The Bernstein award goes to writers “who have demonstrated with creativity, grace and bravery a willingness to confront social injustice in the face of adversity.” Nyswaner becomes the second person to win the award, after Jelani Cobb won in 2017 for his Frontline documentary Policing the Police.

Nyswaner penned the original screenplay for Philadelphia, which was groundbreaking when the Jonathan Demme-directed film starring Tom Hanks debuted in 1993; it was the first major motion picture to focus on the discrimination suffered by people with AIDS, and among the first to feature a homosexual main character. The pic won Oscars for Hanks and for Bruce Springsteen’s song “Streets of Philadelphia” and was nominated for five Oscars overall including for Nyswaner’s original script.

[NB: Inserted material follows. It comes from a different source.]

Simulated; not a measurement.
{"formula": "ZrTaAg", "space_group": "P4/nmm", "property": "electric field gradients and quadrupole couplings", "method": {"name": "r²SCAN", "program": "dft", "known_error": "In our tests on 74 crystals, 83 quadrupole couplings of various elements lay typically 10% from the measured ones, and within 25% four times in five, though small ones can be far off."}, "notes": ["The gradients are for atoms at rest. Vzz is the tensor's principal value of largest size. A coupling is the size of eQVzz/h, for the isotope's tabulated quadrupole moment Q (Stone, IAEA, INDC(NDS)-0833, 2021).", "Spin–orbit coupling is left out, which can move the gradients at and beside Ta. In our tests it moved some heavy elements' by next to nothing, and Bi's in Bi₂Se₃ by over half."], "caution": "Some of these results are doubtful; see the notes after them.", "values": {"sites": {"Zr": {"Vzz_1e21_V_per_m2": 1.39, "asymmetry": 0.0, "isotope": "91Zr", "quadrupole_coupling_size_MHz": 5.92, "highest_NQR_line_MHz": 1.78}, "Ta": {"Vzz_1e21_V_per_m2": 15.3, "asymmetry": 0.0, "Vzz_axis": "along c", "isotope": "181Ta", "quadrupole_coupling_size_MHz": 1174, "highest_NQR_line_MHz": 251}, "Ag": {"Vzz_1e21_V_per_m2": -3.96, "asymmetry": 0.0}}}, "structure": {"origin_choice": 2, "cell": {"a": 3.422, "c": 9.835}, "sites": [["Zr", "2c", 0.25, 0.25, 0.2463], ["Ta", "2c", 0.25, 0.25, 0.5757], ["Ag", "2c", 0.25, 0.25, 0.9241]], "relaxed_in": "r²SCAN", "starting_structure": "a calculated one from the Alexandria database"}, "ground_state": {"method": "r²SCAN", "program": "dft", "energy_above_hull_meV_per_atom": 39, "magnetic_order": "none"}, "notes_on_the_results": {"notes": ["By Löwdin's projections, Ta's d orbitals hold 4.16 electrons, and dxy + dx²−y² − (dxz + dyz)/2 − dz² is +0.02, with z along the axis of Vzz. These counts move charge from anions to cations, so they compare only between sites with like neighbours, and to about 0.03 electron. A positive imbalance makes Vzz more positive, but uneven p orbitals, which aren't counted, often outweigh it.", "At Zr and Ag, a coarser mesh of k-points may change the gradient by up to a quarter, or by 0.04 × 10²¹ V/m² where it is small."]}, "run_times": {"this_property": ["r²SCAN single point with electric field gradients (6 atoms, 3,468 k-points): 13 s on 16 vCPUs (AMD EPYC).", "r²SCAN single point with electric field gradients (6 atoms, 1,600 k-points): 23 s on 4 vCPUs (AMD EPYC).", "r²SCAN single point (6 atoms, 768 k-points): 16 s on 4 vCPUs (AMD EPYC).", "Together these used 6.1 vCPU-minutes."]}}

His Fellow Travelers, which premiered in October, was adapted from Thomas Mallon’s book and centers on the volatile romance of two men who meet in 1950s Washington, DC amid Joseph McCarthy and Roy Cohn’s Lavender Scare purging “subversives and sexual deviants” from the ranks of the U.S. government. 

Nyswaner’s other credits include the films My Policeman, Freeheld, Smithereens, Mrs. Soffel and Soldier’s Girl as well as writing and producing on Ray Donovan and Homeland.

“Ron is a trailblazer in the truest sense of the word,” said WGAE president Lisa Takeuchi Cullen. “He placed LGBTQ+ characters firmly in the spotlight long before Hollywood considered those stories acceptable or commercial. He changed that perception by pulling in audiences with powerful plots, riveting worlds and good old-fashioned love stories, underscored by social commentary rooted in historical truth. By giving voice to trans stories, Ron elevated stories many were unable — or unwilling — to tell. We’re so proud to have him as a Writers Guild member, and to present him with this award.” 

Bernstein was a WGAE member with was put on the Blacklist in the 1950s and spent the next decade writing under various pseudonyms. His credits included Sidney Lumet’s Fail-Safe, The Front starring Woody Allen and Miss Evers’ Boys.